WHAT THE TASK REQUIRES » Transcribe the data exactly.

GIVEN DATA »
● ● ● ● ● ● ●

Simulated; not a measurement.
{"formula": "Y2Hf4Al3N3", "space_group": "C2/c", "property": "Bader charges", "method": {"name": "r²SCAN, with Bader's analysis of the density", "program": "our DFT code", "known_error": "In our tests on over 100 crystals, our DFT code's and VASP's mean charges of an element differed by 0.01 e in the median, and by about 0.3 e at most, in perchlorates, where our DFT code's match a calculation with all the electrons."}, "notes": ["A Bader charge is not an oxidation state: in a salt it's usually smaller, and in an alloy it also counts how the atoms share the space.", "Our own script averages the atoms' charges, and gives any maximum of the density on a bond between two like atoms of a non-metal or metalloid to those atoms.", "Electrons between the atoms, as in an electride, count as an atom's unless the density has a maximum there.", "The values leave out spin–orbit coupling."], "caution": "The crystal's structure or ground state is in some doubt; see the notes after the results.", "structure": {"cell": {"a": 9.845, "b": 5.683, "c": 14.728, "beta": 103.06}, "sites": [["Y", "8f", 0.0448, 0.082, 0.8899], ["Hf", "8f", 0.1099, 0.408, 0.0814], ["Hf", "8f", 0.2274, 0.4195, 0.4187], ["Al", "4e", 0, 0.432, 0.25], ["Al", "8f", 0.2424, 0.1571, 0.2509], ["N", "4c", 0.25, 0.25, 0], ["N", "8f", 0.0855, 0.2565, 0.4999]], "relaxed_in": "r²SCAN", "starting_structure": "a calculated one from the Open Quantum Materials Database"}, "values": {"mean_charges_e": {"Y": 1.61, "Hf": 1.42, "Al": -1.01, "N": -1.96}, "mean_basin_volumes_Å3": {"Y": 15.6, "Hf": 14.8, "Al": 23.9, "N": 12.8}}, "ground_state": {"method": "r²SCAN", "program": "our DFT code", "energy_above_hull_meV_per_atom": 24, "magnetic_order": "ferromagnetic", "kind_of_order_is_decided_in_this_method": false}, "notes_on_the_results": {"notes": ["The remaining notes are on the crystal's structure and ground state.", "The magnetic order is undecided, since no order with opposed spins was tried. DFT often gives a metal weak moments that the real one lacks, so this one's may not be real."]}, "run_times": {"this_property": ["Our DFT code, r²SCAN single point with Bader charges (24 atoms, 243 k-points, spin-polarised): 1.9 min on 16 vCPUs (AMD EPYC)."]}}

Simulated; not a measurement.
{"formula": "CaRhTeO6", "space_group": "P-31c", "property": "band gap", "method": {"name": "HSE06, without phonons or spin–orbit coupling", "program": "dft", "known_error": "In our one test on a magnet of a 4d or 5d metal HSE06's gap was about 2 eV wider than the measured one, and in 44 magnetic insulators of 3d metals it missed by 0.7 eV on average."}, "notes": ["The least direct gap is taken within one spin.", "HSE06's band edges were sought on its k-mesh, at points where the ground state's bands lie at or near their edges, and where its own levels pointed to a narrower gap. So a place that symmetry doesn't fix is usually taken from those bands, and is only rough.", "Spin–orbit coupling, which is left out, may change this gap.", "An atomic sphere holds only a third to three quarters of a 4d or 5d ion's spin.", "Coordinates of k are in the reciprocal axes of the conventional cell.", "The remaining notes are on the crystal's structure and ground state.", "The magnetic orders were compared without spin–orbit coupling, which is strong on Rh, and can change which is lowest.", "r²SCAN can choose the wrong magnetic order, or give one to a crystal that really has none."], "caution": "Some of these results are doubtful; see the notes after them.", "values": {"band_gap_eV": 1.69, "gap_type": "indirect", "valence_top_at": "M", "conduction_bottom_at": "Γ", "least_direct_gap_eV": 1.85, "least_direct_gap_at": "near k = (0.53, −0.27, 0.33)", "band_gap_with_spin_orbit_eV": null, "sizes_of_the_largest_moments_within_atomic_spheres_μB": {"Rh": 0.55, "O": 0.13}}, "structure": {"cell": {"a": 5.178, "c": 10.044}, "sites": [["Ca", "2b", 0, 0, 0], ["Rh", "2c", "1/3", "2/3", 0.25], ["Te", "2d", "2/3", "1/3", 0.25], ["O", "12i", 0.0073, 0.3696, 0.6433]], "relaxed_in": "r²SCAN", "starting_structure": "a calculated one from the Alexandria database"}, "ground_state": {"method": "r²SCAN", "program": "dft", "energy_above_hull_meV_per_atom": 16, "band_gap_eV": 0.23, "band_gap_with_spin_orbit_eV": 0.22, "magnetic_order": "ferromagnetic", "kind_of_order_is_decided_in_this_method": false}, "notes_on_the_results": {"notes": ["Both edges belong to the minority spin.", "HSE06 can hold up moments and open a false gap in a compound of a 4d or 5d metal that is really a metal, as many ruthenates and molybdates are.", "HSE06 with spin–orbit coupling isn't set up here for magnets. The change that the coupling makes in r²SCAN would leave a gap of 1.69 eV, but what it does to this partly filled shell there needn't hold in HSE06.", "The remaining notes are on the crystal's structure and ground state.", "The magnetic order is undecided, since the lowest states are too close to rank with confidence.", "The gap depends on the order: in r²SCAN and on the same k-points, another state, with opposed spins and no net moment, has a gap that is 0.12 eV wider.", "A distortion to a lower symmetry strains the crystal by up to 1.3% and shifts atoms by up to 0.05 Å, which is averaged out in the structure that is given."]}, "run_times": {"this_property": ["HSE06 single point with band energies, 2 runs (18 atoms, 30 k-points, spin-polarised): 42 s (bands at 8 k-points) and 51 s (bands at 7 k-points) on 16 vCPUs (AMD EPYC)."]}}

● ● ● ● ● ● ●

ANSWER AREA »
Simulated; not a measurement.
{"formula": "Y2Hf4Al3N3", "space_group": "C2/c", "property": "Bader charges", "method": {"name": "r²SCAN, with Bader's analysis of the density", "program": "our DFT code", "known_error": "In our tests on over 100 crystals, our DFT code's and VASP's mean charges of an element differed by 0.01 e in the median, and by about 0.3 e at most, in perchlorates, where our DFT code's match a calculation with all the electrons."}, "notes": ["A Bader charge is not an oxidation state: in a salt it's usually smaller, and in an alloy it also counts how the atoms share the space.", "Our own script averages the atoms' charges, and gives any maximum of the density on a bond between two like atoms of a non-metal or metalloid to those atoms.", "Electrons between the atoms, as in an electride, count as an atom's unless the density has a maximum there.", "The values leave out spin–orbit coupling."], "caution": "The crystal's structure or ground state is in some doubt; see the notes after the results.", "structure": {"cell": {"a": 9.845, "b": 5.683, "c": 14.728, "beta": 103.06}, "sites": [["Y", "8f", 0.0448, 0.082, 0.8899], ["Hf", "8f", 0.1099, 0.408, 0.0814], ["Hf", "8f", 0.2274, 0.4195, 0.4187], ["Al", "4e", 0, 0.432, 0.25], ["Al", "8f", 0.2424, 0.1571, 0.2509], ["N", "4c", 0.25, 0.25, 0], ["N", "8f", 0.0855, 0.2565, 0.4999]], "relaxed_in": "r²SCAN", "starting_structure": "a calculated one from the Open Quantum Materials Database"}, "values": {"mean_charges_e": {"Y": 1.61, "Hf": 1.42, "Al": -1.01, "N": -1.96}, "mean_basin_volumes_Å3": {"Y": 15.6, "Hf": 14.8, "Al": 23.9, "N": 12.8}}, "ground_state": {"method": "r²SCAN", "program": "our DFT code", "energy_above_hull_meV_per_atom": 24, "magnetic_order": "ferromagnetic", "kind_of_order_is_decided_in_this_method": false}, "notes_on_the_results": {"notes": ["The remaining notes are on the crystal's structure and ground state.", "The magnetic order is undecided, since no order with opposed spins was tried. DFT often gives a metal weak moments that the real one lacks, so this one's may not be real."]}, "run_times": {"this_property": ["Our DFT code, r²SCAN single point with Bader charges (24 atoms, 243 k-points, spin-polarised): 1.9 min on 16 vCPUs (AMD EPYC)."]}}

Simulated; not a measurement.
{"formula": "CaRhTeO6", "space_group": "P-31c", "property": "band gap", "method": {"name": "HSE06, without phonons or spin–orbit coupling", "program": "dft", "known_error": "In our one test on a magnet of a 4d or 5d metal HSE06's gap was about 2 eV wider than the measured one, and in 44 magnetic insulators of 3d metals it missed by 0.7 eV on average."}, "notes": ["The least direct gap is taken within one spin.", "HSE06's band edges were sought on its k-mesh, at points where the ground state's bands lie at or near their edges, and where its own levels pointed to a narrower gap. So a place that symmetry doesn't fix is usually taken from those bands, and is only rough.", "Spin–orbit coupling, which is left out, may change this gap.", "An atomic sphere holds only a third to three quarters of a 4d or 5d ion's spin.", "Coordinates of k are in the reciprocal axes of the conventional cell.", "The remaining notes are on the crystal's structure and ground state.", "The magnetic orders were compared without spin–orbit coupling, which is strong on Rh, and can change which is lowest.", "r²SCAN can choose the wrong magnetic order, or give one to a crystal that really has none."], "caution": "Some of these results are doubtful; see the notes after them.", "values": {"band_gap_eV": 1.69, "gap_type": "indirect", "valence_top_at": "M", "conduction_bottom_at": "Γ", "least_direct_gap_eV": 1.85, "least_direct_gap_at": "near k = (0.53, −0.27, 0.33)", "band_gap_with_spin_orbit_eV": null, "sizes_of_the_largest_moments_within_atomic_spheres_μB": {"Rh": 0.55, "O": 0.13}}, "structure": {"cell": {"a": 5.178, "c": 10.044}, "sites": [["Ca", "2b", 0, 0, 0], ["Rh", "2c", "1/3", "2/3", 0.25], ["Te", "2d", "2/3", "1/3", 0.25], ["O", "12i", 0.0073, 0.3696, 0.6433]], "relaxed_in": "r²SCAN", "starting_structure": "a calculated one from the Alexandria database"}, "ground_state": {"method": "r²SCAN", "program": "dft", "energy_above_hull_meV_per_atom": 16, "band_gap_eV": 0.23, "band_gap_with_spin_orbit_eV": 0.22, "magnetic_order": "ferromagnetic", "kind_of_order_is_decided_in_this_method": false}, "notes_on_the_results": {"notes": ["Both edges belong to the minority spin.", "HSE06 can hold up moments and open a false gap in a compound of a 4d or 5d metal that is really a metal, as many ruthenates and molybdates are.", "HSE06 with spin–orbit coupling isn't set up here for magnets. The change that the coupling makes in r²SCAN would leave a gap of 1.69 eV, but what it does to this partly filled shell there needn't hold in HSE06.", "The remaining notes are on the crystal's structure and ground state.", "The magnetic order is undecided, since the lowest states are too close to rank with confidence.", "The gap depends on the order: in r²SCAN and on the same k-points, another state, with opposed spins and no net moment, has a gap that is 0.12 eV wider.", "A distortion to a lower symmetry strains the crystal by up to 1.3% and shifts atoms by up to 0.05 Å, which is averaged out in the structure that is given."]}, "run_times": {"this_property": ["HSE06 single point with band energies, 2 runs (18 atoms, 30 k-points, spin-polarised): 42 s (bands at 8 k-points) and 51 s (bands at 7 k-points) on 16 vCPUs (AMD EPYC)."]}}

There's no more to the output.